One of the kids, Bimbas, showed me his cell which he shared with six others. It was set up bunk style, but instead of one raised bed over another, some slept on the floor under raised beds. He didn’t even have his own bed, he shared it with one other.

They have been housed in adult prison and denied schooling for the last four to five years. Despite this, he says that the conditions are better now. He used to be housed in the second building in Camp Bagong Diwa with criminals convicted of hard crimes like rape and murder. There he says he slept thirty to a cell (so crowded that you have to sleep on your side, he tells me with eyes glazed and mouth smiling). There water was rationed at four litres per person, per day—and that for all their needs from washing to drinking.

I was impressed by the strength of these young men. They greeted us with smiles and treated us with respect. It almost didn’t feel like I was meeting kids with their childhoods robbed from them—except for that glazed over look they all had when they weren’t talking to us directly. This was especially pronounced with Taufic Munir, the former 12 year old accused of kidnapping.

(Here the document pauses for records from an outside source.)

Estimates, from a fitted model

ML-estimated atomic volume Ω [BaAlGeF] = 23.0 Å³
ML-estimated atomic volume Ω [GeN5Ta11O3] = 12.09 Å³
ML-estimated atomic volume Ω [K3Te2Sb] = 40.0 Å³
ML-estimated atomic volume Ω [Rb2SeOF4] = 18.97 Å³
ML-estimated atomic volume Ω [Li2Mo0.01Ir0.99O3] = 9.23 Å³
ML-estimated atomic volume Ω [InI4H2C6O4N2] = 19.31 Å³
ML-estimated atomic volume Ω [Ca4RhS12Cl12F15] = 21.8 Å³
ML-estimated atomic volume Ω [Cs2ZnMoI6] = 41.9 Å³
ML-estimated atomic volume Ω [BiSeCl] = 26.7 Å³
ML-estimated atomic volume Ω [rhombohedral Sr3HRuO6 (R-3c)] = 13.49 Å³
ML-estimated atomic volume Ω [BaAg2SiSe4] = 25.6 Å³
ML-estimated atomic volume Ω [Nb2In] = 18.44 Å³
ML-estimated atomic volume Ω [Rh0.2La0.8SeO4F] = 14.30 Å³
ML-estimated atomic volume Ω [Ni3ZnO6] = 9.93 Å³
ML-estimated atomic volume Ω [Mo0.75W0.25C] = 10.31 Å³
ML-estimated atomic volume Ω [H9CuSC5NO2] = 10.01 Å³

ML-RPBE predicts that a (111)-oriented Al13Co3 surface [P4/mmm, No. 123] has an adsorption energy of H by RPBE of -0.24 eV.
an ML model of the study of adsorption in HSE06 (starting from r²SCAN's structures) predicts that a (11-1)-oriented GeZn4FeS6 surface [P21, No. 4] has an adsorption energy of H by HSE06 of 0.40 eV.
an ML model of the study of adsorption in HSE06 (starting from r²SCAN's structures) predicts that a (11-21)-oriented ScRhSi surface [P-62m, No. 189] has an adsorption energy of CO by HSE06 of -1.85 eV.
an ML model of the study of adsorption in HSE06+D4 (starting from r²SCAN+rVV10's structures) predicts that the (110) surface of CuIn15O24 [P2/c] has an adsorption energy of S by HSE06+D4 of -0.06 eV.
ML-RPBE gives a (112)-oriented Sc2ZnBi4 surface [P-4m2, No. 115] an adsorption energy of H by RPBE of 0.06 eV.
an ML model of the study of adsorption in HSE06 (starting from r²SCAN's structures) gives a (111)-oriented ZrPtEu surface [F-43m, No. 216] an adsorption energy of CO by HSE06 of -2.35 eV.
an ML model of the study of adsorption in HSE06+D4 (starting from r²SCAN+rVV10's structures) predicts that a (101)-oriented MnZn2Ga2P4 surface [Pbcm, No. 57] has an adsorption energy of O by HSE06+D4 of 0.15 eV.
ML-RPBE predicts that a (11-21)-oriented Zr2Nb3N3 surface [P-6m2, No. 187] has an adsorption energy of N by RPBE of -2.67 eV.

Formula, Space group, Functional, Remark, top zone-centre optical mode [cm-1]
NiCuAu2, P4/mmm, ML-r²SCAN, without LO-TO splitting, 212
Al3Co3Ir3Pd3Pt8, Fmm2, ML-r²SCAN, without LO-TO splitting, 312
Sr(TeCN)Cl, P21/m, ML-r²SCAN, without LO-TO splitting, 2223
Li3V4O12, P-1, ML-r²SCAN, without LO-TO splitting, 991
Ag6Cd3Sb4Se9S3, P1, ML-r2SCANh, without LO-TO splitting, 306
MgSiTe3, P-31m, ML-r2SCAN+rVV10, without LO-TO splitting, 437
RbEuSiTe4, I4/mmm, ML-r2SCAN+rVV10, without LO-TO splitting, 346
Na21Tc7MoO37, P1, ML-r2SCAN0, without LO-TO splitting, 932
Zr7Ti7InPt4, P4/nmm, ML-r²SCAN, without LO-TO splitting, 299
Ba2SrW3F18, R-3, ML-r2SCAN+U, without LO-TO splitting, 635
CsMo2O3(PO4)2, P21/c, ML-r2SCAN+U, without LO-TO splitting, 1179
TlVSe3, Pnma, ML-r²SCAN, without LO-TO splitting, 330
MgCd13SbTe2Br25, P-6, ML-r2SCAN+rVV10, without LO-TO splitting, 236
Mg2Sn2Sb3N, C2, ML-r²SCAN, without LO-TO splitting, 521
Y3LuAl4Ag8Se16, Pmn21, ML-r2SCAN+rVV10, without LO-TO splitting, 384
Hg2SiO4, Pnma, ML-HSE, without LO-TO splitting, 993
SrCa2SeF6, P-1, ML-r²SCAN, without LO-TO splitting, 430
Tl3SbO3, P42/ncm, ML-r2SCAN+rVV10, without LO-TO splitting, 600
SnZnGaF7, C2/c, ML-r2SCAN+U, without LO-TO splitting, 570
Ba3Zr2S7, I4/mmm, ML-r²SCAN, without LO-TO splitting, 378
C8H8N8S2Zn, P-1, ML-r2SCAN+rVV10, without LO-TO splitting, 3439
Ti3VNi8O16, Fm-3m, ML-r2SCAN+U, without LO-TO splitting, 759
Mn2Sb7P3S8O9, Cc, ML-r2SCAN+rVV10, without LO-TO splitting, 994
Er2LuC2, P4mm, ML-r²SCAN, without LO-TO splitting, 548
Sr12PuAu6O23, P21, ML-r²SCAN, without LO-TO splitting, 640
Ba2SrBi2, Cmc21, ML-r2SCAN+rVV10, without LO-TO splitting, 140
MnCr2Fe5O12, Cmc21, ML-r2SCAN+U, without LO-TO splitting, 716
CaSrGeTe4, P212121, ML-r²SCAN, without LO-TO splitting, 240
MgBiF6, P1, ML-r²SCAN, without LO-TO splitting, 540
CoGeO3, R-3, ML-r2SCAN+U, without LO-TO splitting, 699
Hg5In2S8, C2, ML-r²SCAN, without LO-TO splitting, 329
PMoO5, P4/n, ML-r2SCAN+U+rVV10, without LO-TO splitting, 1148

Ikram Amiruddin, who seemed to speak for the group, said as we were leaving “when you see us we are smiling and seem happy, but remember that there’s more. We’ve been taken from our families and imprisoned so far away from them that they can’t visit.”

That these young men have kept their sanity and decency after what’s happened to them humbles me. Sadness and anger are some other emotions I leave with, they may not have been militants when they were captured, but I have no doubt this is exactly what would spur others on to become one.